Sunday morning greeted us with a line of thunderstorms moving through the area.  The slate grey skies and intense lightning made for some great viewing from the safety of shore and gave us all the chance for an extra cup of coffee.  Soon enough the weather cleared and we were on the water.  The last vestiges of the storms left us with a sold 12 knots of breeze and a few whitecaps for the first race.  Working with Nabeel and Lisbet, I learned a good deal about working the backstay while keeping an eye on jib sag and shape in a breeze (we often rely on the traveler a bit more on Sinistra, and sometimes I forget that your backstay adjustment affects your jib!).  I was also reminded that sailing flat is much, much faster than pinching or feathering up into the puffs in breezier conditions.  Nabeel nailed another great pin end start just to windward of Jason Werner, who we chased around the course from the moment we crossed the line.  We were never able to close the gap, but we also held off our closest competition to secure a second place finish.

The final race saw the breeze moderate even more, and after another great start from Nabeel we gradually went from hiking and playing the backstay to sitting to leeward, shifting gears through lulls, and trying to stay powered up in a breeze that died even as the chop refused to do the same.  In an extended deja vu moment, we led the first two legs and did well to recognize a right shift that meant a quick tack at the leeward mark nearly allowed you to fetch the windward mark.  We didn’t quite go far enough, though, and saw our lead shrink as Trevor Prior tapped into a better shaft of wind even farther on the right side of the course.  We lost the lead at the top mark and, after a brief attempt at flying the chute, went back to the jib in a very light (non-existent) breeze.  We drifted down the course behind Trevor and well ahead of the rest of the fleet, which had gotten tangled up together in the light air mark rounding.  At times we were stopped, without steerage, or even going backward…and the same was true for Trevor.  Nabeel had us all experimenting with weight placement and centerboard position, among other things, just to keep the boat more or less pointed towards the finish line, and Lisbet hand-flew the jib for the better part of our seemingly endless drift.  We were on the lookout for breeze while also keeping an eye on the way that moored boats were swinging to try to make use of the current if possible.  As another thunderstorm started to build we figured (hoped) that the breeze would fill from the opposite direction as air was sucked up into the storm and because of Nabeel’s great efforts to steer, to the extent that one could, we were closer to that side of the course than the first place boat, such that we caught a few whispers of air first and ghosted across the finish line ahead of Trevor for a bullet for the final race of the regatta.

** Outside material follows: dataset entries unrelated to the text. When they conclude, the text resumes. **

Relaxed structures from a DFT study of C on Ga's site in GaAs (F-43m); neutral

They can include metastable forms, forms that only their symmetry keeps from distorting, and reference structures, such as a clean host or a free molecule. Many lattices were held, and may come from another functional.

A supercell with the defect (32 As, 1 C and 31 Ga atoms, net moment 1 μB), relaxed in r2SCAN:
64
Lattice="0 11.3437 0 -11.3437 0 0 0 0 11.3437" pbc="T T T"
Ga -5.672 -0.001 0
C 0 -0.001 0.001
Ga -2.781 2.78 0.017
Ga -5.672 5.671 0
Ga 0 5.671 0
Ga -8.563 8.562 0.017
As -10.097 1.246 1.247
As -1.246 10.096 1.247
As -4.258 1.419 1.42
As -7.119 4.223 1.408
As -1.419 4.257 1.42
As -9.924 7.084 1.42
As -4.224 7.119 1.408
As -7.085 9.923 1.42
Ga -2.78 0.016 2.781
Ga -5.683 2.836 2.837
Ga -0.017 2.78 2.781
Ga -8.506 5.66 2.838
Ga -2.837 5.682 2.837
Ga -5.661 8.506 2.838
Ga -11.327 8.562 2.781
Ga -8.563 11.326 2.781
As -7.119 1.407 4.224
As -9.936 4.223 4.224
As -1.407 7.119 4.224
As -4.224 9.935 4.224
As -1.419 1.418 4.259
As -4.253 4.253 4.254
As -7.09 7.089 4.254
As -9.924 9.923 4.259
Ga -5.672 -0.001 5.672
Ga 0 -0.001 5.672
Ga -8.506 2.836 5.661
Ga -2.837 2.836 5.683
Ga -5.672 5.671 5.672
Ga 0 5.671 5.672
Ga -8.506 8.506 5.683
Ga -2.837 8.506 5.661
As -9.924 1.419 7.086
As -4.224 1.407 7.12
As -1.407 4.223 7.12
As -7.09 4.253 7.09
As -9.936 7.119 7.12
As -4.253 7.089 7.09
As -7.119 9.935 7.12
As -1.419 9.923 7.086
Ga -5.661 2.836 8.507
Ga -8.506 5.682 8.507
Ga -2.837 5.66 8.507
Ga -5.683 8.506 8.507
Ga -8.563 0.016 8.563
Ga -11.327 2.78 8.563
Ga -0.017 8.562 8.563
Ga -2.781 11.326 8.563
As -7.085 1.418 9.925
As -4.224 4.223 9.937
As -9.924 4.257 9.924
As -7.119 7.119 9.937
As -1.419 7.084 9.925
As -4.258 9.923 9.925
As -1.247 1.246 10.097
As -10.097 10.096 10.097
Ga -8.563 2.78 11.327
Ga -2.78 8.562 11.327

A supercell with the defect (108 As, 1 C and 107 Ga atoms, net moment 1 μB), relaxed in r2SCAN:
216
Lattice="0 17.0155 0 -17.0155 0 0 0 0 17.0155" pbc="T T T"
Ga -11.345 -0.001 0.001
Ga -5.674 0.001 -0.001
Ga -8.508 2.834 0.001
Ga -2.78 2.779 0.013
Ga -11.368 5.647 0.001
Ga -0.001 5.671 0.001
Ga -14.182 8.507 0
Ga -2.833 8.507 0
Ga 0.001 11.342 -0.001
Ga -14.236 14.236 0.013
Ga -8.508 14.182 0
C -0.005 17.01 0.005
As -1.24 15.775 1.241
As -15.774 1.241 1.265
As -9.929 1.418 1.418
As -4.258 1.422 1.416
As -12.807 4.209 1.409
As -7.089 4.253 1.416
As -1.418 4.253 1.418
As -15.598 7.087 1.418
As -9.936 7.079 1.412
As -4.252 7.088 1.417
As -12.763 9.927 1.416
As -7.077 9.939 1.411
As -1.418 9.927 1.418
As -15.594 12.757 1.416
As -9.928 12.764 1.417
As -4.205 12.811 1.403
As -12.762 15.597 1.418
As -7.089 15.598 1.418
Ga -8.508 0 2.833
Ga -2.77 0.03 2.77
Ga -11.357 2.831 2.832
Ga -5.674 2.84 2.838
Ga -0.013 2.779 2.78
Ga -14.185 5.658 2.832
Ga -8.51 5.672 2.833
Ga -2.837 5.672 2.837
Ga -11.344 8.505 2.833
Ga -5.668 8.513 2.832
Ga 0 8.507 2.833
Ga -14.176 11.341 2.838
Ga -8.503 11.347 2.832
Ga -2.828 11.361 2.828
Ga -16.985 14.245 2.77
Ga -11.343 14.179 2.837
Ga -5.655 14.188 2.828
Ga -14.236 17.003 2.78
As -12.802 1.409 4.216
As -15.606 4.214 4.216
As -9.932 4.249 4.248
As -12.766 7.084 4.248
As -4.246 9.935 4.246
As -7.081 12.769 4.246
As -1.403 12.811 4.205
As -4.205 15.612 4.205
As -7.089 1.417 4.251
As -1.416 1.422 4.258
As -4.255 4.255 4.255
As -7.089 7.092 4.25
As -1.417 7.088 4.252
As -15.599 9.926 4.251
As -9.924 9.926 4.25
As -12.76 12.761 4.255
As -15.594 15.6 4.258
As -9.928 15.599 4.252
Ga -11.364 0.002 5.649
Ga -5.645 0.002 5.645
Ga -17.013 5.651 5.649
Ga -17.014 11.37 5.645
Ga 0.001 0.001 5.674
Ga -14.184 2.832 5.66
Ga -8.511 2.834 5.671
Ga -2.838 2.84 5.674
Ga -11.346 5.67 5.67
Ga -5.672 5.675 5.672
Ga -14.182 8.504 5.671
Ga -8.507 8.509 5.67
Ga -2.832 8.513 5.668
Ga -11.341 11.343 5.672
Ga -5.667 11.348 5.667
Ga -14.176 14.178 5.674
Ga -8.503 14.184 5.668
Ga -2.828 14.188 5.654
As -15.597 1.418 7.089
As -9.937 1.413 7.081
As -4.251 1.417 7.089
As -12.767 4.248 7.085
As -7.09 4.252 7.09
As -1.416 4.253 7.089
As -15.602 7.078 7.081
As -9.927 7.089 7.088
As -4.25 7.092 7.089
As -12.764 9.925 7.09
As -7.087 9.928 7.087
As -1.411 9.939 7.077
As -15.599 12.764 7.089
As -9.924 12.765 7.089
As -4.246 12.769 7.081
As -12.763 15.599 7.089
As -7.077 15.604 7.077
As -1.418 15.598 7.089
Ga -14.182 -0.001 8.508
Ga -8.506 0.002 8.506
Ga -2.833 0 8.508
Ga -11.346 2.833 8.507
Ga -5.671 2.834 8.511
Ga 0 2.834 8.508
Ga -14.182 5.669 8.507
Ga -8.508 5.671 8.508
Ga -2.833 5.672 8.51
Ga -17.013 8.509 8.506
Ga -11.345 8.507 8.508
Ga -5.67 8.509 8.507
Ga -14.182 11.344 8.511
Ga -8.507 11.345 8.507
Ga -2.832 11.347 8.503
Ga -11.344 14.183 8.51
Ga -5.668 14.184 8.503
Ga 0 14.182 8.508
As -12.766 1.416 9.93
As -7.081 1.413 9.937
As -1.418 1.418 9.929
As -15.6 4.249 9.93
As -4.248 4.249 9.932
As -9.927 4.251 9.927
As -12.765 7.089 9.927
As -7.088 7.089 9.927
As -1.412 7.079 9.936
As -15.602 9.934 9.937
As -9.927 9.927 9.927
As -4.25 9.926 9.924
As -12.766 12.767 9.932
As -7.089 12.765 9.924
As -1.417 12.764 9.928
As -15.598 15.597 9.929
As -9.936 15.603 9.936
As -4.252 15.599 9.928
Ga -0.001 -0.001 11.345
Ga -14.181 2.834 11.348
Ga -8.507 2.833 11.346
Ga -11.344 5.672 11.344
Ga -5.67 5.67 11.346
Ga -14.182 8.509 11.346
Ga -8.508 8.507 11.345
Ga -2.833 8.505 11.344
Ga -11.346 11.346 11.346
Ga -5.672 11.343 11.341
Ga -8.51 14.183 11.344
Ga -2.837 14.179 11.343
Ga -11.368 -0.001 11.368
Ga -5.649 0.002 11.364
Ga -2.832 2.831 11.357
Ga -0.001 5.647 11.368
Ga -17.013 11.366 11.364
Ga -14.185 14.184 11.357
As -15.602 1.414 12.767
As -9.93 1.416 12.766
As -4.216 1.409 12.802
As -7.085 4.248 12.767
As -1.409 4.209 12.807
As -12.763 4.253 12.763
As -15.6 7.086 12.766
As -9.927 7.089 12.765
As -4.248 7.084 12.766
As -12.767 9.93 12.767
As -7.09 9.925 12.764
As -1.416 9.927 12.763
As -15.606 12.8 12.802
As -9.932 12.767 12.766
As -4.255 12.761 12.761
As -12.807 15.606 12.807
As -7.089 15.6 12.763
As -1.418 15.597 12.762
Ga -14.247 0.008 14.247
Ga -8.508 0 14.182
Ga -17.007 2.768 14.247
Ga -11.348 2.834 14.181
Ga -5.66 2.832 14.184
Ga -14.181 5.668 14.181
Ga -8.507 5.669 14.182
Ga -2.832 5.658 14.185
Ga -11.346 8.509 14.182
Ga -5.671 8.504 14.182
Ga 0 8.507 14.182
Ga -8.511 11.344 14.182
Ga -2.838 11.341 14.176
Ga -14.184 11.356 14.184
Ga -11.357 14.184 14.185
Ga -5.674 14.178 14.176
Ga -0.013 14.236 14.236
Ga -2.78 17.003 14.236
As -12.767 1.414 15.602
As -7.089 1.418 15.597
As -15.602 4.248 15.602
As -9.93 4.249 15.6
As -4.216 4.214 15.606
As -12.766 7.086 15.6
As -7.081 7.078 15.602
As -1.418 7.087 15.598
As -15.597 9.926 15.597
As -9.937 9.934 15.602
As -4.251 9.926 15.599
As -12.802 12.8 15.606
As -7.089 12.764 15.599
As -1.416 12.757 15.594
As -9.929 15.597 15.598
As -4.258 15.6 15.594
As -1.265 1.241 15.774
As -15.774 15.751 15.774
Ga -14.247 2.768 17.007
Ga -5.649 5.651 17.013
Ga -8.506 8.509 17.013
Ga -11.364 11.366 17.013
Ga -5.645 11.37 17.014
Ga -2.77 14.245 16.985

A supercell with the defect (32 As, 1 C and 31 Ga atoms, net moment 1 μB), relaxed in HSE06 with r2SCAN's correction to the forces for the k-mesh:
64
Lattice="0 11.3332 0 -11.3332 0 0 0 0 11.3332" pbc="T T T"
Ga -5.667 -0.001 0
C -0.001 -0.001 0.001
Ga -2.777 2.775 0.017
Ga -5.666 5.667 0
Ga 0 5.666 0
Ga -8.558 8.556 0.017
As -10.096 1.237 1.238
As -1.236 10.097 1.236
As -4.255 1.419 1.418
As -7.114 4.219 1.404
As -1.417 4.254 1.417
As -9.915 7.079 1.418
As -4.217 7.116 1.404
As -7.08 9.916 1.417
Ga -2.775 0.019 2.775
Ga -5.679 2.834 2.835
Ga -0.017 2.775 2.777
Ga -8.499 5.655 2.835
Ga -2.834 5.678 2.834
Ga -5.655 8.499 2.834
Ga -11.315 8.558 2.775
Ga -8.558 11.316 2.777
As -7.114 1.406 4.219
As -9.928 4.22 4.219
As -4.249 4.25 4.249
As -7.083 7.084 4.249
As -1.404 7.116 4.217
As -4.218 9.929 4.218
As -1.417 1.418 4.255
As -9.915 9.916 4.255
Ga -5.667 0 5.666
Ga 0 -0.001 5.667
Ga -8.499 2.834 5.656
Ga -2.835 2.834 5.679
Ga -5.667 5.666 5.667
Ga 0 5.667 5.666
Ga -8.499 8.498 5.679
Ga -2.834 8.499 5.655
As -9.915 1.418 7.08
As -4.219 1.406 7.114
As -7.083 4.25 7.083
As -1.405 4.219 7.114
As -9.927 7.114 7.114
As -4.249 7.084 7.083
As -7.114 9.929 7.114
As -1.417 9.916 7.08
Ga -5.656 2.834 8.499
Ga -8.499 5.677 8.499
Ga -2.835 5.655 8.499
Ga -5.679 8.498 8.499
Ga -8.559 0.015 8.559
Ga -11.318 2.775 8.558
Ga -0.017 8.556 8.558
Ga -2.777 11.316 8.558
As -7.079 1.418 9.915
As -4.219 4.22 9.927
As -9.915 4.254 9.915
As -7.114 7.114 9.928
As -1.417 7.079 9.915
As -4.254 9.916 9.915
As -1.238 1.237 10.096
As -10.097 10.095 10.097
Ga -8.558 2.775 11.318
Ga -2.775 8.558 11.315

A supercell with the defect (32 As, 1 C and 31 Ga atoms, net moment 1 μB), relaxed in PBEsol with r2SCAN's correction to the forces for the k-mesh:
64
Lattice="0 11.3667 0 -11.3667 0 0 0 0 11.3667" pbc="T T T"
Ga -5.683 0 0
Ga -2.778 2.779 0.022
Ga -5.683 5.684 -0.001
Ga 0 5.683 0
Ga -8.588 8.588 0.022
As -10.137 1.23 1.225
As -1.229 10.138 1.229
As -4.269 1.422 1.424
As -7.139 4.228 1.409
As -1.423 4.27 1.423
As -9.945 7.098 1.424
As -4.229 7.137 1.408
As -7.096 9.943 1.423
Ga -2.78 0.018 2.78
Ga -5.698 2.842 2.845
Ga -0.022 2.779 2.778
Ga -8.525 5.669 2.845
Ga -2.845 5.697 2.845
Ga -5.67 8.522 2.845
Ga -11.349 8.587 2.78
Ga -8.588 11.345 2.778
As -7.141 1.406 4.228
As -9.961 4.226 4.228
As -1.408 7.137 4.229
As -4.23 9.959 4.23
As -1.424 1.422 4.269
As -4.262 4.261 4.262
As -7.105 7.104 4.263
As -9.944 9.943 4.269
Ga -5.683 0.001 5.683
Ga 0 0 5.684
Ga -8.522 2.845 5.668
Ga -2.845 2.842 5.698
Ga -5.684 5.683 5.684
Ga 0.001 5.684 5.683
Ga -8.525 8.521 5.698
Ga -2.845 8.522 5.67
As -9.942 1.425 7.096
As -4.228 1.406 7.14
As -1.409 4.228 7.139
As -7.104 4.262 7.104
As -9.961 7.139 7.141
As -4.262 7.104 7.105
As -1.423 9.943 7.096
As -7.139 9.958 7.139
Ga -5.668 2.845 8.522
Ga -8.522 5.699 8.522
Ga -2.845 5.669 8.525
Ga -5.698 8.521 8.525
Ga -8.584 0.021 8.584
Ga -11.346 2.782 8.584
Ga -0.022 8.588 8.588
Ga -2.778 11.345 8.588
As -7.096 1.424 9.942
As -9.942 4.271 9.942
As -1.424 7.098 9.945
As -4.269 9.943 9.944
As -4.228 4.226 9.961
As -7.141 7.139 9.961
As -1.225 1.23 10.137
As -10.137 10.142 10.137
Ga -8.584 2.782 11.346
Ga -2.78 8.587 11.349
C -11.359 0.008 11.359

We certainly finished strong, and it proved good enough to move us up from a tie for 5th place after day one into 4th overall.  Ending the regatta with a bullet was great, but of course we were wishing we could throw out both of those 9th-place finishes!  Nonetheless, it was a great weekend.  Congratulations to Jon Guth (1st), Trevor Prior (2nd), and Pat Phelan (3rd), and Mark Hutchinson (5th).  Finally, a *very big* thank-you to Pat and the folks of Fleet 192 for hosting a great regatta — I’ll be back next year for sure, and I hope more boats from Fleet 50 make the trip!